With warmer weather coming our way, New Yorkers can start getting their lawns and gardens prepped for the season.
Although it’s still too early to plant flowers in the ground, putting down fertilizer in your grass after the harsh winter and getting your flower beds cleaned up is a great way to prep your lawn for the season.
“Right now, for lawn, would be to get your crabgrass preventer on and a fertilizer on your lawn. Also, if you need to do any seeding from the plow with all the snow we had, just be careful you don’t put crabgrass preventer where you’re putting grass seed,” said Jess Hafner, the co-owner of Chuck Hafner’s Garden Center.
He says it’s also good to fertilize your garden to give your trees and shrubs strength going into the season.
“If you have any ornamental grasses, it’s a good time to prune those back. If you have any broken branches from winter damage, you know, prune those out and even mulch if you want to mulch. Depending on how much you’re going to be planting, it’s a great time to get your beds cleaned up and mulched,” said Hafner.
“This is just their grass seed that you can buy in bulk by the scoop. I’ve had a lot of luck with this, particular grass seed in the past, so I thought we’d come up and get the same,” said Chris Kotchey.

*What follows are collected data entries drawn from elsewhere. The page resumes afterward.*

# A fitted model's guesses for known or invented materials (not first-principles results)

Calculations on an In0.1875Ga0.8125As0.5625P0.4375/Al0.875Ga0.125As0.6875Sb0.3125 heterostructure, coherently strained to (001)-oriented InP with ML-HSE06 + spin-orbit coupling (remark: this method failed a lab check) yield an electron barrier from the first layer into the second of 0.50 eV.
Calculations on a GaSb/In0.5Al0.5As0.875Sb0.125 heterostructure, coherently strained to (001)-oriented GaAs with ML-HSE06 + spin-orbit coupling (remark: this method failed a lab check) yield an electron barrier from the first layer into the second of -0.12 eV.
With ML-HSE06 + spin-orbit coupling, we obtain for an In0.0625Al0.5Ga0.4375N/In0.3125Al0.6875N heterostructure, coherently strained to (0001)-oriented GaN (remark: this method failed a lab check) an electron barrier from the first layer into the second of -0.59 eV.
With ML-HSE06 + spin-orbit coupling, we obtain for Hg0.625Mg0.375Se0.125Te0.875/CdTe on Cd0.4375Mg0.5625Te(001) (remark: this method failed a lab check) an electron barrier from the first layer into the second of 0.54 eV.
Calculations on a Zn0.3125Cd0.6875Se/Al0.5Ga0.5As0.25Sb0.75 heterostructure, coherently strained to (001)-oriented InP with ML-HSE06 + spin-orbit coupling (remark: this method failed a lab check) yield an electron barrier from the first layer into the second of 0.98 eV.
With ML-HSE06 + spin-orbit coupling, we obtain for a Ge/Si0.96875Sn0.03125 heterostructure, coherently strained to (001)-oriented Si (remark: this method failed a lab check) an electron barrier from the first layer into the second of -0.41 eV.
Calculations on Al0.9375Ga0.0625Sb/InSb0.625P0.375 on InAs(001) with ML-HSE06 + spin-orbit coupling (remark: this method failed a lab check) yield an electron barrier from the first layer into the second of -0.83 eV.
Calculations on an In0.375Ga0.625As/AlAs heterostructure, coherently strained to (001)-oriented GaAs with ML-HSE06 + spin-orbit coupling (remark: this method failed a lab check) yield an electron barrier from the first layer into the second of 0.44 eV.
With ML-HSE06 + spin-orbit coupling, we obtain for a MgS0.6875Se0.3125/Ge0.96875Sn0.03125 heterostructure, coherently strained to (001)-oriented InP (remark: this method failed a lab check) an electron barrier from the first layer into the second of -0.84 eV.
Calculations on a Hg0.625Zn0.375S/In0.5Ga0.5As0.875Sb0.125 heterostructure, coherently strained to (001)-oriented GaAs with ML-HSE06 + spin-orbit coupling (remark: this method failed a lab check) yield an electron barrier from the first layer into the second of 0.52 eV.
With ML-HSE06 + spin-orbit coupling, we obtain for AlAs0.5625Sb0.4375/In0.5Al0.5As0.75Sb0.25 on InP(001) (remark: this method failed a lab check) an electron barrier from the first layer into the second of -0.28 eV.
Calculations on an In0.0625Al0.8125Ga0.125N/Al0.9375Ga0.0625N heterostructure, coherently strained to (10−10)-oriented AlN with ML-HSE06 + spin-orbit coupling (remark: this method failed a lab check) yield an electron barrier from the first layer into the second of 0.48 eV.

He and his wife traveled from Binghamton to get their grass seeds because he says they don’t have a garden center this size where they live.
“When the spring comes, We have a lot of bare patches in the yard, so we’ll use this. I’ll use the grass seed to fill in the holes, and then I’ll get some of their topsoil to cover that up. You know, protect the seeds while it’s coming up,” said Kotchey.

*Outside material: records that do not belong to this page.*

- intermetallic Ta2Cu3Sn [P4/mmm, tetragonal]: ML-DFT (r2SCAN) reflectance (λ = 633 nm) 53.0 %
- YGa3S6 [R-3], at 300 K: ML-DFT (r2SCAN) median mean free path of heat carriers 25.2 nm
- bismuth scandium chromium oxide Bi2ScCrO6 [R3, rhombohedral], for T = 300 K: ML-r2SCAN+U heat-capacity-weighted mean anharmonic linewidth relative to frequency (%) 3.89
- MgS1−xTex (x = 0.5)/In0.125Al0.5625Ga0.3125Sb heterojunction on GaSb(001): ML-HSE06 with spin–orbit coupling predicted energy gap of the second layer 1.21 eV
- BaBiBS4 [P21/m, monoclinic]: ML-r2SCAN+rVV10 shifted to the HSE06 gap predicted optical absorption onset relative to E_g 0.239 eV
- Sr2InPd4Zn3 [P-4m2]: ML-DFT (r2SCAN) bulk modulus B 78 GPa
- holmium zirconium oxide Ho2ZrO5 [P21/c, monoclinic]: ML-DFT (r2SCAN) E_coh per atom 7.40 eV atom⁻¹
- Fe9Bi7OF38 (010) [Cm, monoclinic], from the bulk band edges: ML-r2SCAN+U conduction band minimum below the vacuum level 4.02 eV
- barium lutetium bismuth oxide Ba2LuBiO6 [R-3, rhombohedral]: ML-DFT (r2SCAN) predicted V(∂E_g^dir/∂V) -7.56 eV
- MgF2(100) on CsO(013), lattice match 2: ML-r2SCAN+rVV10 interface dipole (ID) 1.13 eV
- cesium indium magnesium bromide CsInMgBr6 [P312, trigonal]: ML-r2SCAN+rVV10 effective mass of conduction electrons within the a–b plane 0.76 m0
- Na(110)/Ta-terminated Ta2N(10−11): ML-r2SCAN+rVV10 (remark: this method failed a lab check) effective work of adhesion min(W_sep, 2γ_metal) 0.53 J m-2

This is also a good time to get perennial plants as they change throughout the season.
“The ones that we have now, we really won’t have in May because they’ll be done blooming. And when you do a garden, you want to have color all the way through the season. So you buy early-blooming, you buy mid-blooming, you buy late-blooming. So you kind of continue to pass the baton along when you’re doing a perennial garden,” said Hafner.